__WHAT IS REQUIRED__
When you reach the line with "Calculations on Al2GaPtRu2" in the data below, begin printing lines exactly, and stop once the line with "With rVV10, we" has been printed.

[Data excerpts]
Computed values

| compound | system | method | remark | result |
|---|---|---|---|---|
| pristine Ru(0001) | reaction Ru(EtCp)(NC4H4) → Ru(EtCp)* + NC4H4* (Ru(EtCp)(NC4H4) = (ethylcyclopentadienyl)(pyrrolyl)ruthenium) at a full inhibitor layer of (dimethylamino)trimethylsilane (bound by SiMe3(NMe2) → SiC5H14N* + ½ H2; 1.9 per nm²), less one molecule per cell,, 1.57 nm² cell | r²SCAN+rVV10 | not checked against measurements; from a constrained structure, not a true saddle | ΔE$_{TS}$ (vs. separated reactants) -1.36 eV; surface reaction barrier starting from the adsorbed state 0.90 eV; increase in TS energy caused by the inhibitor, relative to the uninhibited surface, each at its best site 2.24 eV |
| amorphous Si3N4 with 4.3 NH2 and 4.3 NH per nm² | reaction N-H* + HfCl4 → N-HfCl3* + HCl at a full inhibitor layer of trichloro(propyl)silane (bound by Si(nPr)Cl3 + H* → SiC3H7Cl2* + HCl; 2.6 per nm²), 1.16 nm² cell | ωB97M-V//r²SCAN+rVV10 | not checked against measurements; an unconfirmed saddle; its edge-sharing tetrahedra may be unusually reactive; one patch of a glass that a learned potential made; the slab has a lower form | ΔE$_{TS}$ (vs. separated reactants) 1.31 eV; surface reaction barrier starting from the adsorbed state 2.09 eV; increase in TS energy caused by the inhibitor, relative to the uninhibited surface, each at its best site 2.64 eV |
| amorphous Al2O3 with 7.2 OH per nm² | reaction [C2H3O2]* + Mo(MeCp)(CO)2(NO) → [C2H3O2]Mo(MeCp)(CO)(NO)* + CO (Mo(MeCp)(CO)2(NO) = dicarbonyl(methylcyclopentadienyl)(nitrosyl)molybdenum) at a full inhibitor layer of acetic acid (bound by AcOH + OH* → C2H3O2* + H2O; 5.4 per nm²), 1.11 nm² cell | rev-vdW-DF2//r²SCAN+rVV10 | not checked against measurements; from a constrained structure, not a true saddle; one patch of a glass that a learned potential made; the reference layer relaxed to a lower form; the slab has a lower form | ΔE$_{TS}$ (vs. separated reactants) 1.09 eV; surface reaction barrier starting from the adsorbed state 1.62 eV |
| amorphous Ta$_{2}$O$_{5}$ surface with an OH density of 4.7 nm⁻² | reaction O-H* + MoO2Cl2 → O-MoO2Cl* + HCl at a full inhibitor layer of bis(dimethylamino)dimethylsilane (bound by SiMe2(NMe2)2 + H* → SiC4H12N* + C2H7N; 3.1 per nm²), 1.27 nm² cell | optB88-vdW//r²SCAN+rVV10 | not checked against measurements; an unconfirmed saddle; one patch of a glass that a learned potential made; the slab has a lower form | ΔE$_{TS}$ (vs. separated reactants) 0.53 eV; surface reaction barrier starting from the adsorbed state 1.45 eV; increase in TS energy caused by the inhibitor, relative to the uninhibited surface, each at its best site 1.78 eV |
| bare TiN(100) | reaction RuCp2 → C10H9Ru* + H* (by C-H scission, on the surface's metal atoms; RuCp2 = bis(cyclopentadienyl)ruthenium) at a full inhibitor layer of 3-hexyne (bound by hexyne → C6H9* + ½ H2; 2.8 per nm²), less one molecule per cell,, 1.78 nm² cell | optB88-vdW//r²SCAN+rVV10 | not checked against measurements | ΔE$_{TS}$ (vs. separated reactants) 0.69 eV; surface reaction barrier starting from the adsorbed state 1.73 eV; increase in TS energy caused by the inhibitor, relative to the uninhibited surface, each at its best site 0.02 eV; reaction energy with the products still adsorbed, referenced to the separated reactants 0.03 eV |
| pristine W(110) | reaction [S]* + AlMe2(OiPr) → Me* + [S]AlMe(OiPr)* (AlMe2(OiPr) = isopropoxodimethylaluminium) at a full inhibitor layer of butanethiol (bound by BuSH → C4H9* + S* + ½ H2; 2.7 per nm²), 1.48 nm² cell | r²SCAN+rVV10 | not checked against measurements; an unconfirmed saddle | ΔE$_{TS}$ (vs. separated reactants) 0.17 eV; surface reaction barrier starting from the adsorbed state 0.92 eV |
| amorphous SiO$_{2}$ surface with an OH density of 4.1 nm⁻² | reaction OH* + imidazole → N2C3H3* + H2O, 1.45 nm² cell | r²SCAN+rVV10 | this method missed its lab check on barriers; one patch of a glass that a learned potential made; the reference surface relaxed to a lower form; the slab has a lower form | ΔE$_{TS}$ (vs. separated reactants) 0.80 eV |
| pristine Mo(110) | reaction MoOCl4 → MoOCl3* + Cl* at a full inhibitor layer of butanal (bound by butanal → C4H7O* + ½ H2; 5.9 per nm²), 1.54 nm² cell | rev-vdW-DF2//r²SCAN+rVV10 | not checked against measurements; an unconfirmed saddle; the inhibitors move aside, over an unknown barrier | ΔE$_{TS}$ (vs. separated reactants) 0.42 eV |
| amorphous HfO2 with 6.7 OH per nm² | reaction O-H* + HfCl4 → O-HfCl3* + HCl at a full inhibitor layer of acetylacetone (enol) (bound by Hacac + OH* → C5H7O2* + H2O; 3.3 per nm²), 1.19 nm² cell | optB88-vdW//r²SCAN+rVV10 | not checked against measurements; one patch of a glass that a learned potential made; the top may be a constrained point on the way into the layer | ΔE$_{TS}$ (vs. separated reactants) 0.20 eV; increase in TS energy caused by the inhibitor, relative to the uninhibited surface, each at its best site 1.69 eV |
| non-crystalline Nb$_{2}$O$_{5}$ | reaction Nb-O + H2O → Nb-OH + H-O of one molecule with one Nb-O bond, at one 1.91 Å bond picked as typical, with the attacked Nb bonded to 5 O, and the leaving O to 2 Nb at an angle of 151° to the bond | r²SCAN on r²SCAN+rVV10 geometries | barely checked against measurements; a learned potential made the glass; other bonds change too; probably about 0.2 eV too low, to judge by coupled cluster on molecules; the search is unsure in glasses with a metal; the attacked bond doesn't fully break | transition-state energy relative to the gas-phase molecule and pristine glass 0.65 eV |
| pristine Ir(111) | reaction Ru(tmm)(CO)3 → Ru(tmm)(CO)2* + CO* (Ru(tmm)(CO)3 = tricarbonyl(trimethylenemethane)ruthenium), 1.02 nm² cell | rev-vdW-DF2//r²SCAN+rVV10 | r2SCAN+rVV10 missed its lab check on barriers | ΔE$_{TS}$ (vs. separated reactants) -2.54 eV |
| pristine Co(0001) | reaction Ru(tmm)(CO)3 → Ru(tmm)(CO)2* + CO* (Ru(tmm)(CO)3 = tricarbonyl(trimethylenemethane)ruthenium) at a full inhibitor layer of ethanol (bound by EtOH → C2H5O* + ½ H2; 5.4 per nm²), 1.47 nm² cell | rev-vdW-DF2//r²SCAN+rVV10 | not checked against measurements; from a constrained structure, not a true saddle; the inhibitors move aside, over an unknown barrier; the top may be a constrained point on the way into the layer | ΔE$_{TS}$ (vs. separated reactants) 1.64 eV; increase in TS energy caused by the inhibitor, relative to the uninhibited surface, each at its best site 4.04 eV |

Rh8PbGe5Si2 (P1), middle pair | DFT-PBEsol (remark: doubtful: the reference from which the result counts may be unsound) | E(pair) − E(isolated defects) 0.122 eV
V$_3$Mo$_3$Al (P-1), (100) face, film thickness 10.2 Å | DFT-r2SCAN | mean NN distance 2.545 Å | geometric slab thickness excluding atomic radii 9.673 Å | separation of the closest pair of atoms 2.461 Å
WMoS$_3$Te (Pm), nanosheet, 1L | r2SCAN+D3(BJ) | hole effective mass (harmonic mean over directions) 3.424 m₀
Hf$_3$O (P6$_3$22) | SG4 | D(E) averaged from about 0.4 eV below to about 0.4 eV above E$_F$ 0.561 states/eV per atom
TaWGeSi3 (P4mm), V substituting for W, 1 in 4 | DFT-PBEsol | D(E) averaged from about 0.4 eV below to about 0.4 eV above E$_F$ 0.266 states/eV per atom
NbSe$_2$ (P6$_3$/mmc) | DFT-r2SCAN (remark: doubtful: the cell's symmetry or starting geometry may have kept it from a lower structure) | D(E) averaged from about 0.4 eV below to about 0.4 eV above E$_F$ 0.609 states/eV per atom
LiLaAg$_2$P$_2$ (P-3m1), (10-10) face, film thickness 11.1 Å | DFT-PBEsol | theoretical bandgap 0.0 eV
In$_2$CuGa (P4/mmm) | HISS (remark: doubtful: it includes the strain energy of another functional's geometry) | formation energy referenced to the Pm-3m phases of In$_3$Ga and Cu$_3$Ga 136.4 meV atom⁻¹
Ni2AuCu8, (001) film, about 11 Å thick (on the ordered crystal's own axes) | DFT-r2SCAN | D(E) averaged from about 0.2 eV below to about 0.2 eV above E$_F$ 0.442 states/eV per atom
Cd2ZnSSe2 (Pm), neutral Cd vacancy (site 1 of 4), 48-atom cell | DFT-r2SCAN | average outward breathing displacement of the defect's nearest neighbours -0.163 Å | maximum host-atom displacement Δr$_{max}$ 0.285 Å
Sc$_4$SiAsS$_2$ (P2/m), aluminum-for-silicon substitution, substitution level 1/4 | DFT-HSE06 | D(E) averaged from about 0.4 eV below to about 0.4 eV above E$_F$ 0.239 states/eV per atom
Fr$_2$PtH$_2$ (I4/mmm), cobalt-for-platinum substitution, substitution level 1/5 | DFT-r2SCAN | energy of substitution 2.7 eV
WMoS2Te2 (Pm) | DD-PBE0 | theoretical maximum gap around the Fermi energy 0.919 eV | theoretical electronic gap between occupied and empty levels 0.919 eV
CaFeSbO$_5$ (C2/c), cadmium-for-iron substitution, substitution level 1/4 | DSH | theoretical electronic gap between occupied and empty levels 1.750 eV | total spin magnetic moment of the cell 6 μ_B | maximum site-projected spin moment 4.217 μ_B
SrScIn (P4/nmm) | PET-OMAD-S (machine-learned potential) | K$_0$ 34 GPa
Mg$_3$Pd$_2$AuGa$_3$ (P-62m) | rev-vdW-DF2 (remark: doubtful) | D(E) averaged from about 0.4 eV below to about 0.4 eV above E$_F$ 0.309 states/eV per atom
CoO$_8$Cl$_2$, sulfur-for-chlorine substitution in a sheet, substitution level 1/6 | r2SCAN+rVV10 | total spin magnetic moment of the cell 10 μ_B | maximum site-projected spin moment 2.757 μ_B
Cd$_3$Hg$_2$ZnTe$_6$ (Pm), neutral cadmium on the tellurium site (site 1 of 6), 24-atom simulation cell | DFT-r2SCAN | average outward breathing displacement of the defect's nearest neighbours -0.091 Å | maximum host-atom displacement Δr$_{max}$ 1.901 Å
Fe$_4$CoAl$_2$ (R-3m) | DFT-r2SCAN | D(E) averaged from about 0.4 eV below to about 0.4 eV above E$_F$ 0.657 states/eV per atom | near-E$_F$ spin polarization -39.62 % | maximum site-projected spin moment 2.516 μ_B
W2Al (P-3m1), (11-20) surface, 8.9 Å film | r2SCAN+SOC | work function φ 4.9 eV
Hf3AlN (Cmcm), Ru substituting for Hf (15-fold site), 1 in 18 | DFT-r2SCAN | energy of substitution 1.5 eV
TaRu3 (P63/mmc), neutral Ta-on-Ru antisite, 24-atom cell | DFT-r2SCAN | average outward breathing displacement of the defect's nearest neighbours 0.044 Å | maximum host-atom displacement Δr$_{max}$ 0.204 Å
ordered CdSe$_{0.2}$Te$_{0.8}$ (Imm2) | bond-order (force field) | G$_{VRH}$ 17.20 GPa | Young's modulus E in the Hill approximation 45.07 GPa | isotropic Poisson ratio (VRH) 0.310 | longitudinal acoustic velocity (polycrystalline average) 3.267 km s⁻¹ | polycrystalline transverse sound velocity 1.713 km s⁻¹ | Θ$_D$ (elastic) 178.5 K
SrHfV$_2$O$_8$ (C2/m), sulfur-for-oxygen substitution (site 2 of 3), substitution level 1/32 | AK13 | theoretical maximum gap around the Fermi energy 3.056 eV | theoretical electronic gap between occupied and empty levels 3.056 eV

Calculations on the (001) surface of ReW2 (Fmmm) (19.8 Å thick film) with PBEsol yield a density of states at the Fermi level of 0.850 states/eV per atom.

With r2SCAN, we obtain for a (110)-oriented slab of AgMgTiTl (~10 Å thick, outermost Tl replaced by Pb) (remark: doubtful) a density of states at the Fermi level of 0.632 states/eV per atom.

Calculations on the (11-20) surface of Al7Ga (R-3m) (6.9 Å thick film) with r²SCAN+D3(BJ)-ATM (remark: doubtful) yield a density of states at the Fermi level of 0.273 states/eV per atom.

With r²SCAN+D3(BJ)-ATM+SOC, we obtain for the (010) surface of TaZr (Cmmm) (9.5 Å thick film) (remark: doubtful) a density of states at the Fermi level of 1.435 states/eV per atom.

With PBE, we obtain for the (001) surface of FeS2Se2Ti2 (C2/m) (10.5 Å thick film) (remark: doubtful) a density of states at the Fermi level of 0.515 states/eV per atom.

Calculations on the (100) surface of MnP-type palladium monosilicide (8.3 Å thick film) with PBEsol yield a density of states at the Fermi level of 0.332 states/eV per atom.

With PBE+D3(BJ), we obtain for NbSnSeS3 (Pm) a density of states at the Fermi level of 0.481 states/eV per atom.

With PBE, we obtain for Co2Ru (P-3m1) (remark: not the ground state) a density of states at the Fermi level of 1.365 states/eV per atom, a mean carrier speed at the Fermi energy of 3.389 10⁵ m/s, an electron spin polarization in an energy window around EF of -23.72 % and a largest single-site spin moment (m_max) of 1.418 μ_B.

With PBEsol, we obtain for a two-dimensional (2D) nanosheet of CuO2Sn (P4mm) (1L) (remark: doubtful) a density of states at the Fermi level of 0.246 states/eV per atom.

Calculations on the (11-20) surface of delta1-molybdenum mononitride (5.7 Å thick film) with PBE yield a density of states at the Fermi level of 0.407 states/eV per atom.

Calculations on the (010) surface of Si2TaTi (Pmc21) (5.0 Å thick film) with PBE yield a density of states at the Fermi level of 1.038 states/eV per atom.

With PBE, we obtain for a two-dimensional (2D) nanosheet of PdSe6Ta2 (C2/m) (1L) a density of states at the Fermi level of 0.183 states/eV per atom.

Calculations on the (110) surface of Ru2ScTa (Fm-3m) (11.1 Å thick film) with PBEsol yield a density of states at the Fermi level of 0.751 states/eV per atom.

With optB88-vdW, we obtain for a sheet of TaS2 (R-3m) (5 layers) a density of states at the Fermi level of 0.496 states/eV per atom.

Calculations on FeMnP2Te6 (R3) with LDA (remark: doubtful) yield a density of states at the Fermi level of 0.908 states/eV per atom, an electron spin polarization in an energy window around EF of -21.73 % and a largest single-site spin moment (m_max) of 2.628 μ_B.

With PBE, we obtain for CuI6Ni2 (C2/m) (remark: not the ground state) a density of states at the Fermi level of 0.732 states/eV per atom, an electron spin polarization in an energy window around EF of 58.35 % and a largest single-site spin moment (m_max) of 1.108 μ_B.

Calculations on the (110) surface of α-molybdenum disilicide (11.3 Å thick film) with PBE yield a density of states at the Fermi level of 0.330 states/eV per atom.

Calculations on the (110) surface of B5CLa (P4mm) (8.8 Å thick film) with r²SCAN+SOC yield a density of states at the Fermi level of 0.124 states/eV per atom.

Calculations on the (010) surface of GeNiPtSi (Pmc21) (6.0 Å thick film) with PBE yield a density of states at the Fermi level of 0.529 states/eV per atom.

With PBE, we obtain for the (100) surface of MoTa (Cmmm) (6.5 Å thick film) a density of states at the Fermi level of 1.726 states/eV per atom.

Calculations on the (010) surface of NiSi (Pmmn) (4.9 Å film) with LDA (VWN) yield a density of states at the Fermi level of 0.483 states/eV per atom.

Calculations on Co (Fm-3m) with RPBE yield a density of states at the Fermi level of 1.208 states/eV per atom, a mean carrier speed at the Fermi energy of 3.789 10⁵ m/s, an electron spin polarization in an energy window around EF of -73.50 % and a largest single-site spin moment (m_max) of 1.749 μ_B. Experiment gives Co (cubic close-packed (fcc), nanocrystalline, Fm-3m) an ordered moment of 1.8 μB (film, 21.6 nm, for Co, 300 K, SQUID magnetometry).

Calculations on Al2GaPtRu2 (Cmmm) with PBEsol yield a density of states at the Fermi level of 0.223 states/eV per atom.

With rVV10, we obtain for a two-dimensional (2D) nanosheet of 1T-SSeTi (P3m1) (1L) a density of states at the Fermi level of 0.267 states/eV per atom.

Calculations on HgPb2Sn (Cm) with PBE yield a density of states at the Fermi level of 0.495 states/eV per atom and a mean carrier speed at the Fermi energy of 10.38 10⁵ m/s.

With r2SCAN, we obtain for the (010) surface of Hf2CoNi3Si4 (Cm) (5.6 Å film) (remark: doubtful: the cell's symmetry or starting geometry may have kept it from a lower structure) a density of states at the Fermi level of 0.737 states/eV per atom.

With PBEsol, we obtain for NiPtSi2 (Pmc21) a density of states at the Fermi level of 0.241 states/eV per atom.

With PBE, we obtain for a (001)-oriented slab of Ag2Pd (film thickness ~9 Å, {110}-oriented with respect to the parent cubic axes, Au in place of the outermost Ag) a density of states at the Fermi level of 0.310 states/eV per atom.

Calculations on the (110) surface of NbSe8Ta (P422) (12.5 Å thick film) with r²SCAN+D3(BJ)-ATM (remark: doubtful) yield a density of states at the Fermi level of 0.219 states/eV per atom.

Calculations on the (11-20) surface of CrSe2Ti (P-3m1) (5.4 Å thick film) with LDA yield a density of states at the Fermi level of 0.538 states/eV per atom, an electron spin polarization in an energy window around EF of 33.43 % and a largest single-site spin moment (m_max) of 3.549 μ_B.

Calculations on a two-dimensional (2D) nanosheet of indium(III) phosphide (P4/nmm) (1L) with LDA (remark: doubtful) yield a density of states at the Fermi level of 0.250 states/eV per atom.

With PBE, we obtain for the (10-10) surface of HfN2Ti (P-3m1) (8.0 Å thick film) a density of states at the Fermi level of 0.414 states/eV per atom.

__RESPONSE AREA__
Calculations on Al2GaPtRu2 (Cmmm) with PBEsol yield a density of states at the Fermi level of 0.223 states/eV per atom.

With rVV10, we obtain for a two-dimensional (2D) nanosheet of 1T-SSeTi (P3m1) (1L) a density of states at the Fermi level of 0.267 states/eV per atom.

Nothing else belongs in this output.